Master architectural photographer Scott Frances has been in the industry for more than 25 years. He assisted Ezra Stoller in the 1980s, and was introduced by him to Richard Meier in 1988. Meier recalls the meeting in his preface to Frances’ book, “MonoVisioN,” saying “From my first encounter with Scott I was able to sense a particularly sensitive response to experiencing architecture in his work, and we started a good relationship that extends from the Grotta Residence all the way to my most recent residential project in Brooklyn, New York.”

Frances is also a partner in New York’s high-end House Tribeca photo retouching house. Who better, then, to give us some thoughts on post-production in his field?

Scott Frances:

“The perception, the meme, that post production and retouching of architectural imagery makes photographs look like renderings is the result of two very different causes. The first is that bad processing and retouching certainly can make photographs appear flat and one-dimensional as renderings typically look. The second reason is our “perception” is colored by our expectations of what a photograph “really” should look like, that analog (film) photographs render the world they capture more realistically than does digital imagery. I think this belief is rooted in our want to cling to our past, for romantic or simply behavioral conditioning reasons (we are used to it).

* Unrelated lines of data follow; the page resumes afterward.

{"compound": "H4Hg2P2BrCl", "space_group": "Pmm2", "method": "HSE06+BSE", "refractive index n at 589 nm with electron-hole interaction": 2.364}
{"compound": "GaAlS2Se", "space_group": "Cmc2_1", "system": "under biaxial strain of +1.6% in the (010) plane", "method": "HSE06+BSE", "refractive index n at 589 nm with electron-hole interaction": 2.710}
{"compound": "C4H4Cl2", "space_group": "P-1", "system": "under an applied pressure of 4.5 GPa", "method": "G0W0+BSE", "refractive index n at 589 nm with electron-hole interaction": 1.958}
{"compound": "calcium orthogermanate", "space_group": "Ama2", "method": "HSE06+BSE", "refractive index n at 589 nm with electron-hole interaction": 1.928}
{"compound": "Pb3As2O8", "space_group": "C2/m", "system": "lattice parameters set to Pb3P2O8 values", "observed": "unstrained Pb3As2O8 (P21/c): refractive index 2.14 (at 589 nm)", "method": "HSE06+BSE", "refractive index n at 589 nm with electron-hole interaction": 2.394}
{"compound": "krypton", "space_group": "Fm-3m", "system": "under an applied pressure of 8 GPa", "observed": "Kr (solid, Fm-3m) at ambient pressure: refractive index 1.367 (at 589 nm, 67 K)", "method": "HSE06+BSE", "refractive index n at 589 nm with electron-hole interaction": 1.761}
{"compound": "anatase-type tin dioxide", "observed": "SnO2 (tetragonal, P42/mnm): refractive index 1.996 (at 589 nm)", "method": "HSE06+BSE", "refractive index n at 589 nm with electron-hole interaction": 2.023}
{"compound": "HfSi5N8", "space_group": "I-4", "system": "+3% biaxial strain in the (001) plane, other dimensions held", "method": "G0W0+BSE", "refractive index n at 589 nm with electron-hole interaction": 2.300}
{"compound": "Cu2ScLuO2Se2", "space_group": "P4mm", "system": "under an applied pressure of 20 GPa", "method": "HSE06+BSE", "refractive index n at 589 nm with electron-hole interaction": 3.006}
{"compound": "ordered Hf0.75Zr0.25O2", "space_group": "Amm2", "method": "G0W0+BSE", "refractive index n at 589 nm with electron-hole interaction": 2.219}
{"compound": "HfGeN2O", "space_group": "Cc", "system": "(001) in-plane biaxial strain of -1.5%, no out-of-plane cell relaxation", "method": "G0W0+BSE", "refractive index n at 589 nm with electron-hole interaction": 2.166}
{"compound": "LiZn2ScO4", "space_group": "I-42m", "method": "G0W0+BSE", "refractive index n at 589 nm with electron-hole interaction": 1.953}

“An objective look at the way the human eye sees the world as compared to the way film or digital photographs render it, shows that in every measurable way properly processed digital images are much closer to our living experience than properly processed film images. Our eye sees both the shadow and the highlights in the world around us, for example when we stand in a dim room we are also able to see the view out the window. Can film recreate this experience? Absolutely not, but digital can because it has far greater exposure latitude than any film ever had. Does film really render color better than digital, can it differentiate subtleties of color as it moves from shadow areas or brighter area? How could it, inasmuch as it struggles with contrast, as illustrated by the room/view example. Contrast is not limited to the world of black and white. Paradoxically, the one area in which film actually is “better” than digital is that it renders a much sharper image. It requires a medium format sensor to match the sharpness of a 35mm piece of film. But do most of us actually see the world this sharply? I would argue not, given the scope of the eyeglass and contact lens industry.

“The commissioning clients needs to learn to differentiate between poor and great digital processing. Unfortunately, driven by economic reasons, most digital imagery is very poorly processed. Similarly, most film was very poorly processed at the local drug store. If you wanted your film to look really good, you wouldn’t drop it off at Walmart, you’d send it to a professional lab and expert printer, and if you wanted exceptional results you would work in concert with them. Similarly, if you want your digital images to look as good as they possible can then you need a great retoucher working in concert with you and your photographer. Rarely is a good photographer a great retoucher; these fields of expertise are very far apart – one works and sees in the three-dimensional world, the other strictly in a two-dimensional one.

digital photography is closer to the way we see the world, just as 19th century photography was as compared to 18th century painting. We just need to get used to it.”